The Binding of Isaac has evolved considerably since then, having been remade as The Binding of Isaac: Rebirth in 2014. Rebirth has seen three major expansions in Afterbirth, Afterbirth +, and the final, Repentance. Each expansion added more items, bosses, enemies, and synergies to the game. As it stands now, the game has 732 items to collect and combine. Because of this massive amount of variety to be had in each run, there is near infinite replayability in this game even before you take into consideration the 637 achievements required to unlock everything the game has to offer.

I… have an unhealthy amount of hours in this game. As of writing this, Steam tallies it up at 1,618, and that’s not counting the hours I’ve clocked on other platforms like the Switch.

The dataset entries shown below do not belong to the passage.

Machine-learning estimates for possibly hypothetical materials

formula, space group, method, remark, result
Ac4N2Se3, No. 12, ML-r²SCAN, without LO-TO splitting, highest optical phonon frequency at Γ 500 cm-1
K2Sc2TaAgTeS6, P-1, ML-r2SCAN and r2SCAN+rVV10, -, ion-clamped dielectric constant 7.16
TmScS3, Pnma, ML-r2SCAN+rVV10, -, heat of formation -2.33 eV/atom
RuAl (110)/BaSO4 (001) interface, -, ML-r2SCAN+rVV10 with HSE06 band edges, -, barrier height Φ_Bn 3.86 eV
ZnSe (001)–PdTe interface, -, ML-r²SCAN, -, interfacial energy 0.74 J/m^2
In2O3 on top of Si, -, ML-r2SCAN with hybrid band edges, a learned potential made the glass; this method failed a lab check, electron tunneling barrier -1.58 eV
Zr9Te2, No. 55, ML-r²SCAN, -, heat of formation -0.38 eV/atom
C14H17NO3S, No. 4, ML-r2SCAN+rVV10, -, m_e* 6.7 m0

formula  symmetry  system  functional  remark  result
Ba₂ZnN  #63  neutral zinc-site vacancy (VZn), Zn-rich  ML-r2SCAN  -  E_f 0.47 eV
a-SiO₂/a-HfO₂ heterostructure with a ternary oxide interlayer of 75 cation% La and 25 cation% Tc  -  -  ML-r2SCAN  a learned potential made the glass; this method failed a lab check; the HfO2 is largely crystalline  threshold voltage shift -0.533 V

1. Gd3SbSe3 (C2/m), at 300 K: ML-r2SCAN isotopically pure lattice thermal conductivity 2.20 W/(m K)
2. KV4In2GaO13 (Cm), at 300 K: ML-r2SCAN isotopically pure lattice thermal conductivity 1.75 W/(m K)
3. Zn7HgNa28P14 (#148), temperature: 300: ML-r2SCAN mean lattice thermal conductivity with one isotope of each element at 300 K by the Boltzmann equation in r2SCAN 0.89 W/(m K)
4. molybdenum trioxide (#33), T = 300 K: ML-r2SCAN isotopically pure lattice thermal conductivity 4.7 W/(m K)
5. NSe (#166), temperature: 300: ML-r2SCAN+rVV10 mean lattice thermal conductivity with one isotope of each element at 300 K by the Boltzmann equation in r2SCAN 1.89 W/(m K)
6. SnTaCs6P5 (#90): ML-r2SCAN+rVV10 mean lattice thermal conductivity with one isotope of each element at 300 K by the Boltzmann equation in r2SCAN 0.39 W/(m K)
7. AlMgSbSe (#160), temperature: 300: ML-r2SCAN+rVV10 mean lattice thermal conductivity with one isotope of each element at 300 K by the Boltzmann equation in r2SCAN 18.1 W/(m K)
8. CdTl4TiSr2K2Se8 (#2), temperature: 300: ML-r2SCAN mean lattice thermal conductivity with one isotope of each element at 300 K by the Boltzmann equation in r2SCAN 0.292 W/(m K)
9. HfCuCsTe3 (#63), T = 300 K: ML-r2SCAN isotopically pure lattice thermal conductivity 1.22 W/(m K)
10. BeZrF6 (Pnma), at 300 K: ML-r2SCAN isotopically pure lattice thermal conductivity 2.80 W/(m K)
11. ScAuSrTe3 (#11), temperature: 300: ML-r2SCAN mean lattice thermal conductivity with one isotope of each element at 300 K by the Boltzmann equation in r2SCAN 0.87 W/(m K)
12. C2H3N (Cmc21), at 300 K: ML-r2SCAN+rVV10 isotopically pure lattice thermal conductivity 3.3 W/(m K)
13. ZnLi2GeSe4 (#82), temperature: 300: ML-r2SCAN mean lattice thermal conductivity with one isotope of each element at 300 K by the Boltzmann equation in r2SCAN 6.9 W/(m K)
14. Ca3NaGe2N5 (#1), temperature: 300: ML-r2SCAN mean lattice thermal conductivity with one isotope of each element at 300 K by the Boltzmann equation in r2SCAN 2.46 W/(m K)
15. Ti4MgBa3N8 (#12): ML-r2SCAN+rVV10 mean lattice thermal conductivity with one isotope of each element at 300 K by the Boltzmann equation in r2SCAN 4.4 W/(m K)
16. TiBaN2 (#146): ML-r2SCAN mean lattice thermal conductivity with one isotope of each element at 300 K by the Boltzmann equation in r2SCAN 4.3 W/(m K)
17. Zn2TeS (#160), T = 300 K: ML-r2SCAN+rVV10 isotopically pure lattice thermal conductivity 11.3 W/(m K)
18. spinel magnesium indium sulfide, temperature: 300: ML-r2SCAN mean lattice thermal conductivity with one isotope of each element at 300 K by the Boltzmann equation in r2SCAN 6.6 W/(m K)
19. BaAl2S4 (Fdd2): ML-r2SCAN+rVV10 mean lattice thermal conductivity with one isotope of each element at 300 K by the Boltzmann equation in r2SCAN 2.09 W/(m K)
20. Be6GeO8 (#111), T = 300 K: ML-r2SCAN isotopically pure lattice thermal conductivity 78 W/(m K)
21. MoTe2O7 (#14): ML-r2SCAN mean lattice thermal conductivity with one isotope of each element at 300 K by the Boltzmann equation in r2SCAN 1.38 W/(m K)
22. Fe2In2S7 (#58), temperature: 300: ML-r2SCAN+rVV10 mean lattice thermal conductivity with one isotope of each element at 300 K by the Boltzmann equation in r2SCAN 3.4 W/(m K)
23. AlInCu2O3S (#9): ML-r2SCAN mean lattice thermal conductivity with one isotope of each element at 300 K by the Boltzmann equation in r2SCAN 3.5 W/(m K)
24. Mn3Ta5ThBa5N15 (#15): ML-r2SCAN mean lattice thermal conductivity with one isotope of each element at 300 K by the Boltzmann equation in r2SCAN 2.43 W/(m K)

Estimates, from a fitted model

# ML-estimated energy gap [eV]; ML-estimated thermal conductivity λ [W/m·K]
Ag3As11K14Nb2Zn3, 1.24 0.78
Pnma Zn(YSe₂)₂, 2.04 2.2
barium cesium magnesium hydride Ba₆Cs₂Mg₃H₂₀, 3.57 2.4
GaAs₀.₉₉N₀.₀₁, 1.31 22
Cs2Cd0.14Hg5.86S7, 1.63 0.48
magnesium cadmium mercury sulfide MgCd₃Hg₂S₆, 2.01 1.2
Hg3PClS4, 2.64 0.48
Rb₀.₇₅K₀.₂₅CdCO₃F, 5.12 1.6
NdAgOTe, 2.11 1.5
RbTl₃GeBr₆, 2.67 0.26
Ba0.87La0.001Sn1.129O3, 3.33 6.6
In₂FeS₃.₁₄Se₀.₈₆, 1.32 2.0
Mo18O49, 2.17 6.3
lutetium dysprosium vanadium oxide Lu₀.₈Dy₀.₂VO₄, 3.67 6.4
CsLa₂CoGeO₇, 2.53 1.5
Ti(SO₄)₂, 3.36 3.0
Gd₃Se₂Li₃O₁₂, 4.78 2.5
EuTi2O5, 1.53 2.5
Sr₃Ce₂O₅F₄, 3.61 4.0
GaSBr, 3.61 2.2
Cs2Hg3(B4O7)4, 3.82 2.8
I₃Co(InO₂)₅, 2.29 2.0
europium oxide Eu₄O₇, 3.91 4.4
lithium gallium hafnium sulfide Li₂Ga₂HfS₆, 2.84 1.5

Estimates, from a fitted model

For each compound: ML-estimated bulk modulus [GPa]; ML-estimated thermal conductivity [W/(m K)]; ML-estimated T_m [K]; ML-estimated highest optical mode frequency [cm⁻¹]; ML-estimated heat of formation [eV/atom]
Co3P2H16O16, 48.4 1.93 664 3436 -1.37
La2(TeO4)3, 102 2.71 1510 818 -2.01
LiGdSe2, 42.5 1.81 1646 240 -1.88
RbAsSe6, 13.7 0.61 650 300 -0.36
CeNiAs, 89 2.94 1633 234 -1.11
Fe2S3, 62 5.1 1193 409 -0.54
Li2IF·H2O, 18.0 0.98 631 2448 -1.70
AgBaMg2F7, 70 1.28 1161 548 -3.44
F21Na9Sc4, 45.5 3.03 1059 545 -3.61
Zn2W3N (P4132), 263 8.6 1794 592 -0.09
Ta2CoF12, 22.6 1.55 690 754 -3.15
Sr2CaTl2(ZnO4)2, 114 1.78 1585 595 -2.05
Sm0.15La0.85B5.86, 171 80 2956 1198 -0.53
Sr2CaCu2(LaO4)2, 112 2.56 1936 622 -2.77
SrFe(SiO3)2, 108 3.13 1602 1055 -2.95
HoTi2WO7, 184 2.17 1891 794 -3.09
Ge0.04Si0.96BMo, 237 25.2 2178 648 -0.44
Yb0.95Ho0.05VO4, 143 4.12 2066 910 -3.15
HP2 (P6/mmm), 10.9 6.7 492 2161 0.02
Cs6Na3Bi5F24, 27.5 0.53 915 467 -2.68
Tm0.8Y1.2Ir2O7, 192 3.56 1875 711 -2.32
EuP3Ir, 124 5.3 1653 458 -1.02
NF4As4O6Br, 20.9 1.36 502 1259 -1.35
Fe0.7Ho0.3Te0.92, 39.7 1.59 1365 229 -0.63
ML-HSE gives the (105̄) surface of Sc₁₃Be₂ZnSi₃N₂₁ (C2) (from the bulk band edges) an ionization energy of 4.85 eV.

TBoI (that’s what I’m calling it for the rest of the article) is an absolute masterclass in having an addictive gameplay loop.

Aside from the gameplay just being near flawless, the game basically lets you do as much as physically possible. What I mean is that if you set your mind to finding a certain item or getting a certain thing to pay out, chances are you can do it. Even for as much as I’ve played, I’m still finding new content in this game.

Ran out of things to do even with the slew of content available? Good thing Repentance added official mod support! New mods are being added every day, so there is absolutely zero chance you’ll ever run out of those.

Getting back to the game itself, each run you’ll fight your way through a series of floors and bosses to reach a final boss. The game holds several final bosses and a few optional bosses (though I suppose any boss is technically optional in any given run). Each run has a “seed” specific to it and it alone, meaning everything you encounter will always appear exactly the same in that seed, including RNG. You could theoretically pick one single seed and practice it forever, but I feel like that would get boring and wouldn’t do the game justice.

The game’s story (yes it actually has one) draws heavily from Christianity and McMillen’s own experiences growing up as a child in a very religious household. Isaac is born to parents who both have considerable vices: his father is (speculated to be) a gambler, and his mother is (also speculated to be) a drug addict who (is blatantly) a religious zealot. Isaac’s parents have an intense falling out and divorce one another. Isaac, feeling responsible, falls into a deep depression. One day, spurred on by “the voice of God”, Isaac’s mother tries to sacrifice Isaac to God to prove her devotion. Isaac slips away into a trapdoor in the floor, and the game’s events begin.

My mind is so rotted from this game that I’ll go to church and be thinking “OH MY GOD! BINDING OF ISAAC REFERENCE!!!” throughout the whole service. 10/10 game, absolutely recommend.